Harvey’s wrath, and Houston’s response to it, taught us a lot about our neighbors, our faith communities, our leaders. But it also has taught us about the importance of institutions, regulations and the need for policies crafted with forethought and courage.

What our government should do, and how much, is a constant debate that often disintegrates into partisan talking points and ideology. A historic flood makes flesh of philosophy.

We may applaud the performance of government on some levels, including the heroic response of first responders and the tough, bipartisan calls of Harris County Judge Ed Emmett and Mayor Sylvester Turner to hunker down.

But let’s start asking some tough questions.

What more, for instance, could Police Chief Art Acevedo and his officers have done to save people if his department weren’t 2,000 officers short?

What could have been done to safeguard chemical plants and avoid potential disasters such as the explosions at the Arkema plant in Crosby, which has already drawn a lawsuit by first responders who say they were overcome by fumes?

As my Houston Chronicle colleagues have reported, such plants operate under loose federal and state regulation, and after a 2013 ruling by then-Attorney General Greg Abbott, Texans don’t even have a right to know what dangerous chemicals are being stored in their neighborhoods.

The Chronicle’s Mark Collette and Matt Dempsey have reported that the U.S. Environmental Protection Agency, the Occupational Safety and Health Administration and the Texas Commission on Environmental Quality are all poorly equipped to inspect plants damaged during Harvey or to look for longterm problems because they are “understaffed, underfunded and don’t account for scores of dangerous chemicals.”

“Who is going to oversee any of this?” Jordan Barab, a former top OSHA official asked in a recent Chronicle story. “The answer is no one.”

Consider this from that same report: President Donald Trump’s budget cut OSHA enforcement spending — including inspections — but a House budget committee in July went even further, proposing cuts of $14.7 million, or more than 7 percent. The agency already was unable to inspect most facilities.

In Harris County, we should ask what more officials could have done to prevent flooding. More specifically, whether the devastating, sustained flooding we have seen in neighborhoods downstream from controlled reservoir releases could have been avoided. What if flood control officials had demanded protections, federal funding to pay for it, and tried to curb development in the area around Addicks and Barker?

‘Chilling accuracy’

The answers seem clear after the Dallas Morning News last week cited a Harris County Flood Control District report from two decades ago, which predicted with “chilling accuracy” reality experienced by thousands of homeowners.

The report, which concluded the aging reservoir system was severely insufficient, proposed a $400 million fix that could have pushed water toward the Houston Ship Channel more quickly. It also suggested buying out properties at risk and regulating development in the area.

None of it happened. The report was mostly forgotten. Over time, land on the western fringes of the reservoirs filled with rows of brick homes.

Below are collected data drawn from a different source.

First-principles data

[RPBE on rescaled r2SCAN geometries] Cu (Fm-3m), cleavage through a sheet of Sn on Cu sites in the (110) plane, 2.77 Sn per nm² or 1 per 4 primitive cells of the plane, neutral cell, cut between atomic planes 1.26 Å apart (remark: the same calculation in r2SCAN missed its lab check): relaxed ΔW_sep per Sn atom (bulk-to-surface E_seg, negative if embrittling) = -1.29 eV, relative change in relaxed W_sep vs. the pure crystal = -20.4 %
Task: estimate the HSE06 hybrid DFT result for Mg on Si's site in amorphous Si3N4 (mean over sites) (remark: this method failed its lab check in oxides; a learned potential made the glass).
Answer: (1-/2-) CTL above the VBM 1.00 eV and (1-/2-) CTL below the CBM 3.21 eV

Q: What does r²SCAN+rVV10 give for Al$_{0.39}$Zr$_{0.39}$Ga$_{0.17}$Ti$_{0.05}$O$_{1.72}$ glass (remark: a learned potential made the glass; this method failed its lab check; its conductivities tend to be low)?
A: The harmonic (Allen-Feldman) thermal conductivity at 600 K is 1.26 W/mK.

Q: What does r²SCAN+rVV10 give for aluminum silicon hafnium oxynitride glass (Al$_{0.66}$Si$_{0.28}$Hf$_{0.06}$O$_{1.094}$N$_{0.384}$) (remark: a learned potential made the glass)?
A: The density ρ is 3.499 g cm⁻³, the Young's modulus E is 163.890 GPa, the mean cation coordination number is 4.448, the mean bond length is 1.823 Å and the ΔE$_{form}$ is -2.625 eV atom⁻¹.

Q: What does r²SCAN+rVV10 give for HfTiO$_{x}$ glass (Hf:Ti = 85:15) (remark: a learned potential made the glass)?
A: The density ρ is 8.782 g cm⁻³, the Young's modulus E is 154.048 GPa, the mean cation coordination number is 6.374, the mean bond length is 2.086 Å and the ΔE$_{form}$ is -3.675 eV atom⁻¹.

Today, many sit mangled and destroyed — a preventable outcome that haunts Arthur Storey.

In a surprisingly candid interview with the Dallas paper, Storey, who was flood control director at the time of the 1996 report, said he regretted that he didn’t do more to pressure officials to act, and that he was “not smart enough, bold enough to fight the system.”

Storey didn’t return my call on Friday, perhaps because he was busy tending to his home, which flooded as well. The longtime public servant, who retired from the county in 2015 at age 78, was clear in his assessment to the Dallas paper:

“This, what we have before us, is a massive engineering and governmental failure. I’m both angry about it and embarrassed about it.”

Storey’s honesty is commendable, and heartbreaking.

But no one person is to blame for shortsighted policies. Forward-thinking, long-term investment requires buy-in from every level of government.

It also requires something else: Buy-in from you and me.

We, the people served, must acknowledge that, yes, government matters. Yes, there are some things government can solve or just make better.

Start at the polls

We can’t keep electing people openly contemptuous of the government institution that signs their paycheck. Their obstruction is not helpful, or cost-effective. We can’t keep demanding ever-lower taxes without regard to the cruel consequences.

As citizens, we have a duty to look beyond our own self-interests, to support investment that protects our neighbors, and to hold elected leaders accountable for doing what’s right.

If you’re looking for a place to start, here’s one:

The U.S. House overwhelmingly approved on Friday $15 billion in aid for Harvey victims throughout southeast Texas. But four of our fellow Texans voted against it: U.S. Reps. Joe Barton of Ennis, Jeb Hensarling of Dallas, Sam Johnson of Richardson and Mac Thornberry of Clarendon.